Is this the right method?

Rather than making another post I also need a hand with the following.
Let X be the number of different birthdays among four persons selected randomly. Find E(X).

I know how to do this in principal E(X) = 0.p(0) + 1.p(1) + 2.p(2) + 3.p(3) + 4.p(4)

but i don't know how to find the probability mass function p(x) I know it will takes values 0,1,2,3,4 and will probably involve the pick formula 365!/(365-x)! or something along those lines.

Any help would be greatly appreciated!

 

[Billy Bob]

The distribution function of a random variable X is given by:

F(x) =

0 if x <-3
3/8 if -3 <= x < 0
1/2 if 0 <= x < 3
3/4 if 3 <= x <4
1 if x => 4

Calculate E(X) and E(X² - 2|X|)

Well I'm at a loss of E(X) although once I know this the other should be fairly simple..

Ive got E(X) = -3(3/8)-2(3/8)-1(3/8)+1(1/8)+2(1/8)+1(1/4)+2(1/4)+3(1/4)+4(1/4) = 5/8

Is this the right method?

No. You were given the cdf F(x), so first you could find the pmf p(x). It looks like you tried to do that, but not correctly. The only x-values that give a positive value for p(x) are x=-3, 0, 3, and 4.

Rather than making another post I also need a hand with the following.
Let X be the number of different birthdays among four persons selected randomly. Find E(X).

I know how to do this in principal E(X) = 0.p(0) + 1.p(1) + 2.p(2) + 3.p(3) + 4.p(4)

but i don't know how to find the probability mass function p(x) I know it will takes values 0,1,2,3,4 and will probably involve the pick formula 365!/(365-x)! or something along those lines.

Any help would be greatly appreciated!

You could treat finding p(x) as five different problems, for each of x=0, 1, 2, 3, and 4.

Example: p(1)=prob they all have same birthday=P(1st person has any b-day)*P(2nd is same)*P(3rd is same)*P(4th is same)=1*(1/365)*(1/365)*(1/365).

p(4)=prob they all have different b-days, which is similar.

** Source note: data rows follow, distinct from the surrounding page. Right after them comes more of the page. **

First-principles data

CrThN2 in P4/mmm by r2SCAN => density 9.84 g/cm³, energy above competing phases 51 meV/atom, cohesive energy 6.12 eV/atom, states at Fermi level 0.55 per eV per atom
beta-NaVO3 by r2SCAN => density 2.96 g/cm³, energy above competing phases 10 meV/atom, cohesive energy 5.35 eV/atom [observed: density = 2.92 g/cm³ (β, metamunirite, calculated from unit cell, X-ray)]
Ag4Au3Ga in I4/mmm by r²SCAN+rVV10 => density 13.44 g/cm³, energy above competing phases 36 meV/atom, cohesive energy 3.46 eV/atom, states at Fermi level 0.23 per eV per atom
PbY2Te4 in C2/m by r²SCAN+rVV10 => density 5.91 g/cm³, energy above competing phases 41 meV/atom, cohesive energy 4.42 eV/atom
Ge2Te in Cmcm by r²SCAN+D4 => density 5.39 g/cm³, energy above competing phases 46 meV/atom, states at Fermi level 0.105 per eV per atom
U2Rh12Si7 in P-3 by r2SCAN => density 10.14 g/cm³, energy above competing phases 7 meV/atom, cohesive energy 6.10 eV/atom, states at Fermi level 0.31 per eV per atom
PbUO4 in Pbcm by r2SCAN => density 9.20 g/cm³, energy above competing phases -54 meV/atom, cohesive energy 5.95 eV/atom
Heusler Co2VAl by r2SCAN => density 6.95 g/cm³, energy above competing phases -81 meV/atom, cohesive energy 4.87 eV/atom, states at Fermi level 0.28 per eV per atom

Computed values

According to r2SCAN, orthorhombic Ir3Si2Y (Imma, no. 74) has a states at the Fermi level of 0.23 per eV per atom. At the r2SCAN level, Ag5InSn (C2/c) shows a states at the Fermi level of 0.27 per eV per atom. According to r2SCAN, Ni3Cu (P63/mmc) has a states at the Fermi level of 0.76 per eV per atom. At the r2SCAN level, tetragonal Al5HfPt (P4/mmm, no. 123) shows a states at the Fermi level of 0.31 per eV per atom. According to r2SCAN, hexagonal CrFe3Sc2 (P63/mmc, no. 194) has a states at the Fermi level of 0.70 per eV per atom. According to r2SCAN, Ba6RhAgAu (P-31c) has a states at the Fermi level of 0.62 per eV per atom. According to r2SCAN, orthorhombic FeRh3 (Cmmm, no. 65) has a states at the Fermi level of 0.93 per eV per atom. According to r2SCAN, Rh4AuGa3 (P4/mmm) has a states at the Fermi level of 0.42 per eV per atom. According to r2SCAN, tetragonal LaSi3Zn4 (P4/mmm, no. 123) has a states at the Fermi level of 0.21 per eV per atom. At the r2SCAN+rVV10 level, orthorhombic Ag2CdGeSe2Te2 (Fmm2, no. 42) shows a states at the Fermi level of 0.004 per eV per atom. According to r2SCAN, triclinic Ba8InSr2 (P-1, no. 2) has a states at the Fermi level of 0.71 per eV per atom. At the r2SCAN level, hexagonal AsCTaTi (P-6m2, no. 187) shows a states at the Fermi level of 0.21 per eV per atom. At the r2SCAN level, Mg3Rh2Ga2 (R-3m) shows a states at the Fermi level of 0.43 per eV per atom. At the r2SCAN level, Ni2FeS4 (Fd-3m) shows a states at the Fermi level of 0.45 per eV per atom. At the r2SCAN level, monoclinic Cu4La7O24Sn4Sr (Pm, no. 6) shows a states at the Fermi level of 0.19 per eV per atom. According to r2SCAN, monoclinic Ca2N4PuTi (P2/m, no. 10) has a states at the Fermi level of 0.065 per eV per atom. At the r2SCAN level, tetragonal Dy2MgSi2 (P4/mbm, no. 127) shows a states at the Fermi level of 0.29 per eV per atom. According to r2SCAN, LaAg3Ga (Cm) has a states at the Fermi level of 0.42 per eV per atom. At the r2SCAN level, Ba2Rh3AgSn4 (P-4m2) shows a states at the Fermi level of 0.64 per eV per atom. According to r2SCAN, orthorhombic Au5CuZn6 (Immm, no. 71) has a states at the Fermi level of 0.23 per eV per atom. According to r2SCAN, monoclinic EuGeNi (P21/c, no. 14) has a states at the Fermi level of 0.57 per eV per atom. According to r2SCAN, Zr3Fe8In (R3m) has a states at the Fermi level of 0.65 per eV per atom. At the r2SCAN level, cubic Pt4SrY (F-43m, no. 216) shows a states at the Fermi level of 0.73 per eV per atom. At the r2SCAN level, orthorhombic BiIn4Sn (Pmmn, no. 59) shows a states at the Fermi level of 0.46 per eV per atom.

Simulation summary

DFT-r2SCAN run on cubic CoAl31 (211) [Pm-3m, cubic], ISPIN = 1 finished: E_surf = 1.10 J/m²
DFT-r2SCAN run on rhombohedral Mn3CoSi4 (01-12) [R3, rhombohedral] finished: E_surf = 1.78 J/m²
r2SCAN+rVV10 run on KSbTe2 [R-3m], (10-11) surface finished: E_surf = 0.31 J/m²
DFT-r2SCAN run on cubic Y2HgTl (111) [Fm-3m, cubic] finished: E_surf = 0.98 J/m²
r2SCAN+rVV10 run on Cu2ZnSnTe3Se [P1], (203) surface finished: E_surf = 0.54 J/m²
r2SCAN+rVV10 run on monoclinic AgAlSeS (20-1) [Cc, monoclinic] finished: E_surf = 0.62 J/m²
DFT-PBEsol run on orthorhombic HoGaO3 (140) [Pnma, orthorhombic] finished: E_surf = 1.51 J/m²
DFT-r2SCAN run on LaRhAs [I41md], (105) surface finished: E_surf = 1.19 J/m²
amorphous InGaZnO4 with 6.9 OH per nm², O atom (bonded to 2 O) of intact adsorbed O3, coverage 0.86 per nm²
functional: HSE06 ΔSCF on r²SCAN+rVV10 geometries
remark: not checked against measurements; one small patch, and a learned potential made the glass; the surface is metastable, as it has a lower form; a bond of the surface opens; less sure, as electrons probably drifted into a level that the hole pulls down
core-level O 1s binding-energy shift (relative to O bonded to 2 O in gaseous O3): -7.72 eV

hydroxylated m-HfO2(-111) with terminal and bridging OH coverages of 2.3 and 2.3 nm⁻², O atom (in C2F3O2; bonded to C, and to Hf of the surface; one of 2 alike) of the adsorbed product of the step OH* + CF3COOH → O2CCF3* + H2O, at a coverage of 0.76/nm²
functional: r²SCAN ΔSCF on r²SCAN+rVV10 geometries
remark: not checked against measurements; the product may have lower forms
O 1s core-level shift with respect to C-bound O in gaseous CF3COOH: -1.82 eV
ΔBE_initial(O 1s) vs. O bonded to C in CF3COOH(g): 0.07 eV
O 1s core-level shift minus its initial-state part, relative to O bonded to C in gas-phase CF3COOH: -1.89 eV

α-quartz SiO2 (P3221), vacancy of Si next to interstitial H, charge -3, atom: O with 1 H at 1.06 Å and 1 Si at 1.58 Å, 1.1 Å from the defect
functional: HSE06 ΔSCF on r²SCAN geometries
remark: such values missed their lab check; an unsure alignment
O 1s XPS chemical shift relative to the defect-free host: -3.69 eV

amorphous In-Ga-Zn-O (In:Ga:Zn = 3:1:1), O atom (neighbours In at 2.10 Å (which has 5 O), In at 2.16 Å (4 O), In at 2.26 Å (6 O), In at 2.45 Å (6 O); 2.27 Å from the defect) at an O vacancy (charge +2; the missing O was bonded to 3 In; nearest metals In at 2.1 Å, In at 2.2 Å, In at 2.3 Å, In at 3.2 Å and In at 3.3 Å)
functional: LAK ΔSCF on r²SCAN geometries
remark: not checked against measurements; a learned potential made the glass; without the cell's charged background, about 0.2 eV higher per unit of positive charge
ΔBE(O 1s) relative to the O mean in the defect-free film: 0.21 eV

amorphous In-Ga-Zn-O (In:Ga:Zn = 1:3:2), O atom (neighbours Ga at 1.83 Å (which has 4 O), Ga at 1.85 Å (4 O), Zn at 1.96 Å (4 O)), melt-quench model no. 7, without defects
functional: r²SCAN ΔSCF
remark: not checked against measurements; a learned potential made the glass
ΔBE(O 1s) relative to the O mean in the defect-free film: 0.58 eV

amorphous In-Zn-O with In:Zn = 1:3, O atom (neighbours Zn at 1.89 Å (which has 4 O), Zn at 1.98 Å (5 O), In at 2.13 Å (6 O), In at 2.22 Å (4 O); 3.19 Å from the defect) at an O vacancy (charge 0; the missing O was bonded to 2 In and 2 Zn; nearest metals Zn at 1.5 Å, In at 1.9 Å, In at 2.4 Å, Zn at 2.6 Å and Zn at 3.0 Å)
functional: r²SCAN ΔSCF
remark: not checked against measurements; a learned potential made the glass; it may ionize in a larger cell; includes a lasting rearrangement of the glass
ΔBE(O 1s) relative to the O mean in the defect-free film: -0.32 eV

HfO2/SiO2 on Si(001), O atom (bonded to 2 Si at 1.64 Å with an angle of 164°; 2.4 Å into the amorphous SiO2 from the Si/SiO2 interface at the channel's upper face) in a stack
functional: HSE06 ΔSCF
remark: atoms' shifts narrowly missed their lab check; one small model of the interface
ΔEB(O 1s) relative to the average inside the amorphous SiO2 on the upper channel face: 0.09 eV

hydroxylated m-ZrO2(-111) slab with 4.5 bridge-bonded OH per nm² of surface, O atom (in C2F3O2; bonded to C; accepting 2 H bonds from O) of reacted CF3COOH (split into C2F3O2 (on Zr) and H (on O)), at a coverage of 0.75/nm²
functional: PBEsol ΔSCF on r²SCAN+rVV10 geometries
remark: not checked against measurements; other products may be lower
O 1s core-level shift with respect to C-bound O in gaseous CF3COOH: -2.37 eV

amorphous HfO2 between Ru(0001) electrodes, O atom (bonded to 3 Hf at 2.01 to 2.14 Å; 5.0 Å into the amorphous HfO2 from the electrode's outer plane) in a stack
functional: PBEsol ΔSCF on r²SCAN geometries
remark: atoms' shifts narrowly missed their lab check; one small model of the interface; the stack has a lower, rebuilt form; the shift's zero is unsure by a few tenths of an eV
O 1s CLS vs. mean BE in a-HfO2 at 3–5.5 Å from the metal: 0.03 eV
O 1s core-level shift in the initial-state approximation with respect to the mean line in the amorphous HfO2 between 3 and 5.5 Å from the metal: -0.06 eV
final-state term of ΔEB(O 1s) relative to the mean line 3–5.5 Å from the metal in a-HfO2: 0.09 eV

α-aluminum oxide (R-3c), substitutional platinum impurity at the aluminum site, charge +1, atom: O with 3 Al at 1.89 to 2.06 Å and 1 Pt at 2.00 Å, 2.0 Å from the defect
functional: PBEsol ΔSCF on r²SCAN geometries
remark: such values missed their lab check
O 1s XPS chemical shift relative to the defect-free host: 0.95 eV

amorphous In-Ga-Zn-O (In:Ga:Zn = 4:2:3), O atom (of a hydroxyl; neighbours Ga at 1.87 Å (which has 4 O), Zn at 1.96 Å (4 O); H at 0.999 Å; 1.0 Å from the defect) at interstitial H (charge -1; as a hydroxyl; nearest metals Ga at 2.4 Å, Zn at 2.6 Å, Zn at 2.8 Å, In at 2.9 Å and Ga at 3.0 Å)
functional: LAK ΔSCF on r²SCAN geometries
remark: a learned potential made the glass; metals trap two of the electrons, and in HSE06 such forms are almost never as stable as charge +1; without the cell's charged background, about 0.2 eV higher per unit of positive charge
ΔBE(O 1s) relative to the O mean in the defect-free film: 1.99 eV

amorphous In-Ga-O with In:Ga = 2:1, O atom (of a hydroxyl; neighbours Ga at 1.97 Å (which has 4 O), In at 2.32 Å (4 O), In at 2.41 Å (6 O); H at 1.006 Å; 1.01 Å from the defect) at interstitial H (charge -1; as a hydroxyl; nearest metals Ga at 2.4 Å, In at 2.4 Å, Ga at 2.4 Å, In at 2.7 Å and Ga at 2.7 Å)
functional: r²SCAN ΔSCF
remark: a learned potential made the glass; the structure isn't a minimum in HSE06; metals trap two of the electrons, and in HSE06 such forms are almost never as stable as charge +1; without the cell's charged background, about 0.2 eV higher per unit of positive charge
ΔBE(O 1s) relative to the O mean in the defect-free film: 2.01 eV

Calculated properties

According to r2SCAN, In4 O5 W1 (space group P1̄) (remark: the magnetic order is undecided) has a net magnetic moment μ of 0.02 μB per atom. At the r2SCAN+D4 level, Bi2 Po1 Te2 (space group R3̄m) shows a net magnetic moment μ of 0.00 μB per atom. At the r2SCAN level, Ga2 Ge1 Ni3 (space group C2/m) shows a formation energy of -0.33 eV per atom. At the r2SCAN+rVV10 level, Cl7 Sb1 Zn1 (space group P1̄) shows a volumetric mass density of 3.22 g cm⁻³, an E_hull (compound itself excluded from the hull) of -1 meV per atom and a crystal binding energy relative to isolated atoms of 2.60 eV per atom. At the r2SCAN level, FeNiSi (space group Pnma) shows a maximum magnetic moment on an individual atom of 2.32 Bohr magnetons, a saturation magnetisation μ_0M_s of 0.00 T, an unsigned degree of spin polarisation at EF of 0.00 % and an E(lowest non-FM order) − E(FM) of -18 meV per magnetic atom. At the r2SCAN+U level, K3 O6 V2 (space group I4/mmm) shows an E(lowest non-FM order) − E(FM) of -55 meV per magnetic atom. According to r2SCAN, Ir1 Mn7 (space group Fm3̄m) has a calculated bandgap energy of 0.00 eV. At the r2SCAN level, Au3AlO4 (space group P-1) shows a volume of 12.9 A^3/atom. At the r2SCAN+U level, O4 Ti1 V2 (space group Cm) shows a volume of 11.1 A^3/atom. At the r2SCAN level, Ba2 O6 Pb1 W1 (space group Fm3̄m) shows a volumetric mass density of 7.72 g cm⁻³, an E_hull (compound itself excluded from the hull) of 103 meV per atom and a crystal binding energy relative to isolated atoms of 5.70 eV per atom. According to r2SCAN+rVV10, Fe2 Nb1 Sb1 (space group Fm3̄m) has a volumetric mass density of 9.32 g cm⁻³, an E_hull (compound itself excluded from the hull) of 248 meV per atom, a crystal binding energy relative to isolated atoms of 4.81 eV per atom and a density of states at the Fermi level of 0.49 per eV per atom. According to r2SCAN, Au2 S2 Sr1 (space group I4₁/amd) has a volumetric mass density of 7.42 g cm⁻³, an E_hull (compound itself excluded from the hull) of 2 meV per atom and a crystal binding energy relative to isolated atoms of 3.96 eV per atom. According to r2SCAN, half-Heusler MnPtSb has a calculated bandgap energy of 0.00 eV. At the r2SCAN level, Mn1 N5 Zr3 (space group P2/m) shows a net magnetic moment μ of 0.00 μB per atom. According to r2SCAN+U, Mo1 O5 V2 (space group P2/c) has an E_hull (compound itself excluded from the hull) of 55 meV per atom. According to r2SCAN, Ga2Ge2Te (space group I41/amd) has a G-modulus of 36 GPa and a modulus of elasticity of 88 GPa. According to r2SCAN, Ge3 La2 V2 (space group Cmmm) has a formation energy of -0.38 eV per atom. According to r2SCAN, MnCoAl2 (space group Cmcm) has a volumetric mass density of 5.29 g cm⁻³, an E_hull (compound itself excluded from the hull) of 129 meV per atom, a crystal binding energy relative to isolated atoms of 4.09 eV per atom and a density of states at the Fermi level of 0.30 per eV per atom. According to r2SCAN+rVV10, NaCdAs (space group Pnma) has a volumetric mass density of 5.23 g cm⁻³, an E_hull (compound itself excluded from the hull) of -111 meV per atom and a crystal binding energy relative to isolated atoms of 2.34 eV per atom. At the HSE06 level, Ba2 O18 Re1 Sr4 Tc5 (space group I4/mmm) shows a calculated bandgap energy of 1.80 eV. At the r2SCAN+U level, Cu1 O2 Pd1 (space group Fmmm) shows a bulk elastic modulus of 172 GPa. At the HSE06 level, B2 Be3 C1 (space group Pnma) shows a calculated bandgap energy of 1.21 eV. At the r2SCAN+rVV10 level, Ba1 Sb2 Sn2 (space group R3̄m) shows a volume of 34.0 A^3/atom. According to r2SCAN, α-TiO (space group C2/m) (remark: the magnetic order is undecided) has a net magnetic moment μ of 0.00 μB per atom.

Simulation summary

Lu2Al2GaN5 [R-3m], uniaxial strain ∥ [1-100]: -3.6%, transverse dimensions constant; PBE0; computed lowest direct bandgap 3.498 eV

When MoCl5 adsorbed on a full inhibitor layer of ethanol (bound by EtOH + OH* → C2H5O* + H2O; 5.4 per nm²), less one molecule per cell, on amorphous Al2O3 with 7.2 OH per nm² (1.11 nm² cell) is calculated with r²SCAN+rVV10 (remark: one patch of a glass that a learned potential made; the slab has a lower form), the shortest distance from the molecule's Cl to the surface's Al is 2.67 Å, the Mo height of the precursor above the pristine layer's top heavy atom is 0.2 Å and the Bader net charge of the adsorbate is -0.22 e.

For p(2), there may be clever ways, but a boring safe way is to make a tree of possibilities. Similarly for p(3).

If you use this approach (i.e. one person at a time), just remember the trick that for the first person, you always have P(1st person has any b-day)=1.

 

[forty]

p(x) = 3/8 for x = -3
p(x) = 1/8 for x = 0
p(x) = 2/8 for x = 3
p(x) = 2/8 for x = 4

is this right?

E(X) = -9/8 + 6/8 + 8/8 = 5/8 (this gives the same answer as above I presume this is just coincidence if my first method is wrong)

 

[Billy Bob]

p(x) = 3/8 for x = -3
p(x) = 1/8 for x = 0
p(x) = 2/8 for x = 3
p(x) = 2/8 for x = 4

is this right?

E(X) = -9/8 + 6/8 + 8/8 = 5/8 (this gives the same answer as above I presume this is just coincidence if my first method is wrong)

New method is right, and first was just coincidence.